> **EXERCISE AIM**: Emit all the data exactly as provided.

> **SUPPLIED DATA**:
▽

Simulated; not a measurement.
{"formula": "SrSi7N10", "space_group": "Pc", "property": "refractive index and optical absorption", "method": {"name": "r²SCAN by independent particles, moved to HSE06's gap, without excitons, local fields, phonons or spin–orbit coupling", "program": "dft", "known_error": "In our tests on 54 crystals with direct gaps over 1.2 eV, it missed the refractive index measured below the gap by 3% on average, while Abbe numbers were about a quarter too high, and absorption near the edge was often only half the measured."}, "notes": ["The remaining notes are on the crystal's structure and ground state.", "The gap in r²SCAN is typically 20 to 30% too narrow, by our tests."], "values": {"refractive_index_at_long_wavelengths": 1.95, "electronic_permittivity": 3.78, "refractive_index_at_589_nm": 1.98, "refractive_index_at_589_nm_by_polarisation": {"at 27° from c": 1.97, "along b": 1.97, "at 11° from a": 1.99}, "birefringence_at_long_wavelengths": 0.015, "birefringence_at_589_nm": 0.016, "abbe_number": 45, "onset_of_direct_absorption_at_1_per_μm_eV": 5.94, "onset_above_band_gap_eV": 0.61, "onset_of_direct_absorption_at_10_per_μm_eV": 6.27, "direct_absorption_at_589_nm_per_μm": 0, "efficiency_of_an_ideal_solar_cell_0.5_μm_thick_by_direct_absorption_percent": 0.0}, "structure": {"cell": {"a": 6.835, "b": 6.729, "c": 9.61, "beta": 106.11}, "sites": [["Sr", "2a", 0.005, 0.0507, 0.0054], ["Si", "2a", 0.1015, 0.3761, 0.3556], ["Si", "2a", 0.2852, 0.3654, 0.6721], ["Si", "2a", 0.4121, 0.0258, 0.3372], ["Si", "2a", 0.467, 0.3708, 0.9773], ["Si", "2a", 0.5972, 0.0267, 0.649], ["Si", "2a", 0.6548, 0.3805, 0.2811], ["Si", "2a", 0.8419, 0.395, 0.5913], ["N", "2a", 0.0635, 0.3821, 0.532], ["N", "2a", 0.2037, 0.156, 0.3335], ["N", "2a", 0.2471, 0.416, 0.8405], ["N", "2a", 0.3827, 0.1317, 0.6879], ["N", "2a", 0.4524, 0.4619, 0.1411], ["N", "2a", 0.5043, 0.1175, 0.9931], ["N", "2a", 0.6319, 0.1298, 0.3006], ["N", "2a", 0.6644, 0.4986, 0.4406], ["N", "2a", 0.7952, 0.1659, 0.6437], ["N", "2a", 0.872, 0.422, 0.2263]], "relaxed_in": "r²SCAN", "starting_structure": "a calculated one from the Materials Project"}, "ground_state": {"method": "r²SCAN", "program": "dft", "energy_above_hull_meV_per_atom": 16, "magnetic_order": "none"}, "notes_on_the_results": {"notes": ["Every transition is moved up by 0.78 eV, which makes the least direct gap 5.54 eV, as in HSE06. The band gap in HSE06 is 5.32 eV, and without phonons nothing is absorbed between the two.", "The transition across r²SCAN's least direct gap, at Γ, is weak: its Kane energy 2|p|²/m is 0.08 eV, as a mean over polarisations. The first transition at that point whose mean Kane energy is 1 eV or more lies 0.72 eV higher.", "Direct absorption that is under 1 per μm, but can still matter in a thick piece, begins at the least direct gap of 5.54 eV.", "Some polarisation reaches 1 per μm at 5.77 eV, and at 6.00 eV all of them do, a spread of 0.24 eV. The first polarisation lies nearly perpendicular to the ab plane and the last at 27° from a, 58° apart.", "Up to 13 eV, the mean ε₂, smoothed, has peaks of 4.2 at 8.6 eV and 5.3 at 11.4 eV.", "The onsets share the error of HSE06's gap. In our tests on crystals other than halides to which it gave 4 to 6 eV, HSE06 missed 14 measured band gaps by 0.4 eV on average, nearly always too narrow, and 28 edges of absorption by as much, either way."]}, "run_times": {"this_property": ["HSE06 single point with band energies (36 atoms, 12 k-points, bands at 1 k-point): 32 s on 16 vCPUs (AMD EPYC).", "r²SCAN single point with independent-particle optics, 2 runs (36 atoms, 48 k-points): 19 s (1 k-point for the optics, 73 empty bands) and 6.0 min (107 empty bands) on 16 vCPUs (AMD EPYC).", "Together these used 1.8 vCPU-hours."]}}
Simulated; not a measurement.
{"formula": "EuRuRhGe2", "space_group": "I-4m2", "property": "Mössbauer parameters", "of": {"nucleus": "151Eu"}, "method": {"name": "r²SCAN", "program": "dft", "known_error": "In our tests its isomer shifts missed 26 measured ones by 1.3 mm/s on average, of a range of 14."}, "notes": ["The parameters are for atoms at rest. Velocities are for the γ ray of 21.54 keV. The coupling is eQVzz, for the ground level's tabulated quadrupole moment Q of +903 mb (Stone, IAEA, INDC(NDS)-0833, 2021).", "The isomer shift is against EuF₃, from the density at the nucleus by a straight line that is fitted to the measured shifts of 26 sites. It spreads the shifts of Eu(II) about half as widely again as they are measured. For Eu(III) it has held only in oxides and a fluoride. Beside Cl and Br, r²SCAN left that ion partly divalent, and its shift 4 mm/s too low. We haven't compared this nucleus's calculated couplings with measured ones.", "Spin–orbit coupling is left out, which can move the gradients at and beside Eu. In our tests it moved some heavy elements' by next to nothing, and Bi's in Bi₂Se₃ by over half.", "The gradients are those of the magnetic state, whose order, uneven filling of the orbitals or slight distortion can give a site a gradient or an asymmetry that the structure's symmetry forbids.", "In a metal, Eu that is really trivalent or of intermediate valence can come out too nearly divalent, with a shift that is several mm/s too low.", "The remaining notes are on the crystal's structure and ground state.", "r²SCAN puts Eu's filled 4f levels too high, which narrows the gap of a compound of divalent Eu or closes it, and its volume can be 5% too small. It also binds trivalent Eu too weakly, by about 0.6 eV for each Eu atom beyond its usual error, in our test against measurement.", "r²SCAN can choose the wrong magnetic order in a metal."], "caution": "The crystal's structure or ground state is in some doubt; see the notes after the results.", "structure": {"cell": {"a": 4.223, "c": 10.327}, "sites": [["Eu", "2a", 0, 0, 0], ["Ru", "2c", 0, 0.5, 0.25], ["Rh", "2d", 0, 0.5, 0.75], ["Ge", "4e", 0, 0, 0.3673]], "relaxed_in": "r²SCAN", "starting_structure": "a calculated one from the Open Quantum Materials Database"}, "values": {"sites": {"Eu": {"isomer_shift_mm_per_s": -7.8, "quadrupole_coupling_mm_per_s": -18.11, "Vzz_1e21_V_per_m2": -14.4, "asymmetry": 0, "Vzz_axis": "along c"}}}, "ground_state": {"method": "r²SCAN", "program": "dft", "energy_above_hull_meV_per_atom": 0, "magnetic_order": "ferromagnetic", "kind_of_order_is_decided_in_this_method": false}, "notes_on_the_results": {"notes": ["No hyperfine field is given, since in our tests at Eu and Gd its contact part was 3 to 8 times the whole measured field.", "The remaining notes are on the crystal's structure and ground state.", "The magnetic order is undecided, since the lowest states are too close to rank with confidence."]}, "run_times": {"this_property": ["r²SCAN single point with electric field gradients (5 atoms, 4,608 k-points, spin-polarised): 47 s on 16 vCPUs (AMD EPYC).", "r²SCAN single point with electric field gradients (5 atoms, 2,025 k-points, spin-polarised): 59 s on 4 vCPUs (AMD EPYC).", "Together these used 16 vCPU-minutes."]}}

△

> **ANSWER TO THE PROBLEM**:
Simulated; not a measurement.
{"formula": "SrSi7N10", "space_group": "Pc", "property": "refractive index and optical absorption", "method": {"name": "r²SCAN by independent particles, moved to HSE06's gap, without excitons, local fields, phonons or spin–orbit coupling", "program": "dft", "known_error": "In our tests on 54 crystals with direct gaps over 1.2 eV, it missed the refractive index measured below the gap by 3% on average, while Abbe numbers were about a quarter too high, and absorption near the edge was often only half the measured."}, "notes": ["The remaining notes are on the crystal's structure and ground state.", "The gap in r²SCAN is typically 20 to 30% too narrow, by our tests."], "values": {"refractive_index_at_long_wavelengths": 1.95, "electronic_permittivity": 3.78, "refractive_index_at_589_nm": 1.98, "refractive_index_at_589_nm_by_polarisation": {"at 27° from c": 1.97, "along b": 1.97, "at 11° from a": 1.99}, "birefringence_at_long_wavelengths": 0.015, "birefringence_at_589_nm": 0.016, "abbe_number": 45, "onset_of_direct_absorption_at_1_per_μm_eV": 5.94, "onset_above_band_gap_eV": 0.61, "onset_of_direct_absorption_at_10_per_μm_eV": 6.27, "direct_absorption_at_589_nm_per_μm": 0, "efficiency_of_an_ideal_solar_cell_0.5_μm_thick_by_direct_absorption_percent": 0.0}, "structure": {"cell": {"a": 6.835, "b": 6.729, "c": 9.61, "beta": 106.11}, "sites": [["Sr", "2a", 0.005, 0.0507, 0.0054], ["Si", "2a", 0.1015, 0.3761, 0.3556], ["Si", "2a", 0.2852, 0.3654, 0.6721], ["Si", "2a", 0.4121, 0.0258, 0.3372], ["Si", "2a", 0.467, 0.3708, 0.9773], ["Si", "2a", 0.5972, 0.0267, 0.649], ["Si", "2a", 0.6548, 0.3805, 0.2811], ["Si", "2a", 0.8419, 0.395, 0.5913], ["N", "2a", 0.0635, 0.3821, 0.532], ["N", "2a", 0.2037, 0.156, 0.3335], ["N", "2a", 0.2471, 0.416, 0.8405], ["N", "2a", 0.3827, 0.1317, 0.6879], ["N", "2a", 0.4524, 0.4619, 0.1411], ["N", "2a", 0.5043, 0.1175, 0.9931], ["N", "2a", 0.6319, 0.1298, 0.3006], ["N", "2a", 0.6644, 0.4986, 0.4406], ["N", "2a", 0.7952, 0.1659, 0.6437], ["N", "2a", 0.872, 0.422, 0.2263]], "relaxed_in": "r²SCAN", "starting_structure": "a calculated one from the Materials Project"}, "ground_state": {"method": "r²SCAN", "program": "dft", "energy_above_hull_meV_per_atom": 16, "magnetic_order": "none"}, "notes_on_the_results": {"notes": ["Every transition is moved up by 0.78 eV, which makes the least direct gap 5.54 eV, as in HSE06. The band gap in HSE06 is 5.32 eV, and without phonons nothing is absorbed between the two.", "The transition across r²SCAN's least direct gap, at Γ, is weak: its Kane energy 2|p|²/m is 0.08 eV, as a mean over polarisations. The first transition at that point whose mean Kane energy is 1 eV or more lies 0.72 eV higher.", "Direct absorption that is under 1 per μm, but can still matter in a thick piece, begins at the least direct gap of 5.54 eV.", "Some polarisation reaches 1 per μm at 5.77 eV, and at 6.00 eV all of them do, a spread of 0.24 eV. The first polarisation lies nearly perpendicular to the ab plane and the last at 27° from a, 58° apart.", "Up to 13 eV, the mean ε₂, smoothed, has peaks of 4.2 at 8.6 eV and 5.3 at 11.4 eV.", "The onsets share the error of HSE06's gap. In our tests on crystals other than halides to which it gave 4 to 6 eV, HSE06 missed 14 measured band gaps by 0.4 eV on average, nearly always too narrow, and 28 edges of absorption by as much, either way."]}, "run_times": {"this_property": ["HSE06 single point with band energies (36 atoms, 12 k-points, bands at 1 k-point): 32 s on 16 vCPUs (AMD EPYC).", "r²SCAN single point with independent-particle optics, 2 runs (36 atoms, 48 k-points): 19 s (1 k-point for the optics, 73 empty bands) and 6.0 min (107 empty bands) on 16 vCPUs (AMD EPYC).", "Together these used 1.8 vCPU-hours."]}}
Simulated; not a measurement.
{"formula": "EuRuRhGe2", "space_group": "I-4m2", "property": "Mössbauer parameters", "of": {"nucleus": "151Eu"}, "method": {"name": "r²SCAN", "program": "dft", "known_error": "In our tests its isomer shifts missed 26 measured ones by 1.3 mm/s on average, of a range of 14."}, "notes": ["The parameters are for atoms at rest. Velocities are for the γ ray of 21.54 keV. The coupling is eQVzz, for the ground level's tabulated quadrupole moment Q of +903 mb (Stone, IAEA, INDC(NDS)-0833, 2021).", "The isomer shift is against EuF₃, from the density at the nucleus by a straight line that is fitted to the measured shifts of 26 sites. It spreads the shifts of Eu(II) about half as widely again as they are measured. For Eu(III) it has held only in oxides and a fluoride. Beside Cl and Br, r²SCAN left that ion partly divalent, and its shift 4 mm/s too low. We haven't compared this nucleus's calculated couplings with measured ones.", "Spin–orbit coupling is left out, which can move the gradients at and beside Eu. In our tests it moved some heavy elements' by next to nothing, and Bi's in Bi₂Se₃ by over half.", "The gradients are those of the magnetic state, whose order, uneven filling of the orbitals or slight distortion can give a site a gradient or an asymmetry that the structure's symmetry forbids.", "In a metal, Eu that is really trivalent or of intermediate valence can come out too nearly divalent, with a shift that is several mm/s too low.", "The remaining notes are on the crystal's structure and ground state.", "r²SCAN puts Eu's filled 4f levels too high, which narrows the gap of a compound of divalent Eu or closes it, and its volume can be 5% too small. It also binds trivalent Eu too weakly, by about 0.6 eV for each Eu atom beyond its usual error, in our test against measurement.", "r²SCAN can choose the wrong magnetic order in a metal."], "caution": "The crystal's structure or ground state is in some doubt; see the notes after the results.", "structure": {"cell": {"a": 4.223, "c": 10.327}, "sites": [["Eu", "2a", 0, 0, 0], ["Ru", "2c", 0, 0.5, 0.25], ["Rh", "2d", 0, 0.5, 0.75], ["Ge", "4e", 0, 0, 0.3673]], "relaxed_in": "r²SCAN", "starting_structure": "a calculated one from the Open Quantum Materials Database"}, "values": {"sites": {"Eu": {"isomer_shift_mm_per_s": -7.8, "quadrupole_coupling_mm_per_s": -18.11, "Vzz_1e21_V_per_m2": -14.4, "asymmetry": 0, "Vzz_axis": "along c"}}}, "ground_state": {"method": "r²SCAN", "program": "dft", "energy_above_hull_meV_per_atom": 0, "magnetic_order": "ferromagnetic", "kind_of_order_is_decided_in_this_method": false}, "notes_on_the_results": {"notes": ["No hyperfine field is given, since in our tests at Eu and Gd its contact part was 3 to 8 times the whole measured field.", "The remaining notes are on the crystal's structure and ground state.", "The magnetic order is undecided, since the lowest states are too close to rank with confidence."]}, "run_times": {"this_property": ["r²SCAN single point with electric field gradients (5 atoms, 4,608 k-points, spin-polarised): 47 s on 16 vCPUs (AMD EPYC).", "r²SCAN single point with electric field gradients (5 atoms, 2,025 k-points, spin-polarised): 59 s on 4 vCPUs (AMD EPYC).", "Together these used 16 vCPU-minutes."]}}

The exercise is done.